Early signals : 400+ purchases with repeat purchases

Early signals : 400+ purchases with repeat purchases

Context

Context

ALT is an early-stage AI fashion discovery app built with a user-first and unbiased discovery approach. The search and discovery at ALT are not influenced by paid placements or brand promotions.

Rather the search results are based on

1

1

User personalization

2

2

Brand quality

3

Brand-category score

At the same time, our runway was limited and founders wanted to test monetization signals early. Also, there were no clear industry benchmark existed.

The challenge

The challenge was not just where to charge, but whether users would accept being charged at all. It was all about introducing monetization in app without breaking the trust or confusing the users, while still validating willingness to pay for this.
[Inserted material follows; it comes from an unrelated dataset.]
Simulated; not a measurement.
{"formula": "SrCuSb", "space_group": "P-6m2", "property": "orbital make-up of the electronic states", "method": {"name": "r²SCAN+rVV10, with Löwdin's projections of the states", "program": "our DFT code", "known_error": "In our tests on 61 crystals, our DFT code and VASP agreed within 0.05 eV on a centre and 1 point on a share nine times in ten, but another choice of orbitals often changes a share by 10 to 60% of itself, and typically moves a centre by 0.1 eV, or by 0.3 for an early metal's d and 0.7 for a metal's p."}, "notes": ["Our DFT code projects the states on free atoms' orbitals, made orthogonal by Löwdin's method, and our own script averages over energy, so counts and shares are approximate.", "A shell's centre is the mean energy of the middle 80% of its filled states, over all its element's atoms, and its marks are the means around their 10% and 90% points. Its count includes its share of the bonds, so a formally empty shell has one too.", "Energies are from the Fermi level, and states are counted down to −12 eV, or −17 for Sb 5s and Sb 5p. A shell may have gaps between its marks, so its centre is a mean and needn't be a level. Weight in a distant band can pull a mark far out, and the centre too.", "Densities of states are of both spins, and are converged to about 5%, except beside narrow peaks and in dips. Those at the Fermi level are averaged over about 0.1 eV, so beside a steep edge they take in its tail.", "The rest of the states lies in shells that aren't named, such as most elements' outer s, or in no orbital, as between the atoms. Most metals' empty p shells aren't projected on, so their neighbours' counts and shares take in part of that weight.", "The empty d shell of Sr is projected on for the shares, and not for the counts.", "The d shell of Sr is wide enough to take in part of the neighbours' states, so its weight at the Fermi level can be too high.", "These states are calculated without spin–orbit coupling, which would split Sb 5p."], "caution": "The crystal's structure or ground state is in some doubt; see the notes after the results.", "values": {"filled_shells": {"Cu 3d": {"electrons_per_atom": 9.8, "centre_eV": -3.11, "lower_mark_eV": -3.8, "upper_mark_eV": -2.2}, "Sb 5s": {"electrons_per_atom": 1.7, "centre_eV": -9.68, "lower_mark_eV": -10.2, "upper_mark_eV": -6.4}, "Sb 5p": {"electrons_per_atom": 4.6, "centre_eV": -2.69, "lower_mark_eV": -4.8, "upper_mark_eV": -0.9}}, "states_at_the_fermi_level_per_eV_per_atom": 0.21, "mean_states_per_eV_per_atom_in_ranges_from_the_fermi_level": {"−1.5 to 0 eV": 0.4, "−0.3 to 0 eV": 0.15, "0 to 0.3 eV": 0.29, "0 to 1.5 eV": 0.34}, "shares_at_the_fermi_level_percent": {"Sr 4d": 46, "Sb 5p": 21, "Cu 3d": 7, "the rest": 25}, "states_at_the_fermi_level_per_eV_per_atom_of_its_element": {"Sr 4d": 0.29, "Cu 3d": 0.044, "Sb 5s": 0.003, "Sb 5p": 0.13}}, "structure": {"cell": {"a": 4.444, "c": 4.551}, "sites": [["Sr", "1a", 0, 0, 0], ["Cu", "1d", "1/3", "2/3", 0.5], ["Sb", "1f", "2/3", "1/3", 0.5]], "relaxed_in": "r²SCAN+rVV10", "starting_structure": "a calculated one from the Alexandria database"}, "ground_state": {"method": "r²SCAN+rVV10", "program": "our DFT code", "energy_above_hull_meV_per_atom": 36, "magnetic_order": "none"}, "notes_on_the_results": {"notes": ["Within 1.5 eV of the Fermi level the density of states, per eV and atom and averaged over about 0.1 eV, is highest (0.76) at the lower end of that range. Within 1.5 eV of the Fermi level it is lowest (0.14) at −0.20 eV.", "The remaining notes are on the crystal's structure and ground state.", "The crystal lies 36 meV per atom above another structure of this formula, one from the Materials Project in space group P6_3/mmc."]}, "run_times": {"this_property": ["Our DFT code, r²SCAN+rVV10 single point with density of states, 2 runs (3 atoms, 648 k-points, 4,335-point k-mesh for the density of states): 28 to 30 s each on 4 vCPUs (AMD EPYC).", "Of these, the runs added for the analysis of the shells (methods run: r²SCAN+rVV10) used 1.9 vCPU-minutes.", "Of these, the runs added for the analysis of the Fermi level (methods run: r²SCAN+rVV10) used 2.0 vCPU-minutes.", "A calculation may also rest on runs that weren't added for it."]}}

There were also other constraints - users didn't yet fully understand the product's value and there were no proven pricing models.

My role

I worked closely with founder and a product associate on monetization strategy, designed monetization entry points and UI, decided when and how access will be restricted, and handled UX trade-offs.

Explorations and Decisions

Before exploring, we're aligned on a goal which is that users should experience the value before hitting the paywall.

How are consumer AI startups monetize their product?

I explored how other consumer AI products approach monetization and found most of the consumer AI startups fall into two dominant models - Subscription-based access and usage-based pricing.

The usage patterns of the products were frequent or continuous. In contrast, ALT’s usage pattern is closer to fashion shopping apps, where users engage a lot during specific shopping moments rather than returning daily.

Where to monetize?

We listed all the features that could potentially be monetized. The features were,

1

1

Search

2

2

Brand discovery

3

Price comparison

4

Price-drop alerts

Limiting the number of searches?

We also thought if we can go with usage-based pricing by limiting the number of searches per day. However, we decided against this approach because users would struggle to see the value of paying per search.

Where to restrict access?

Search and brand discovery both eventually lead users to Product Listing Page(PLP), where product breadth and price comparison becomes meaningful.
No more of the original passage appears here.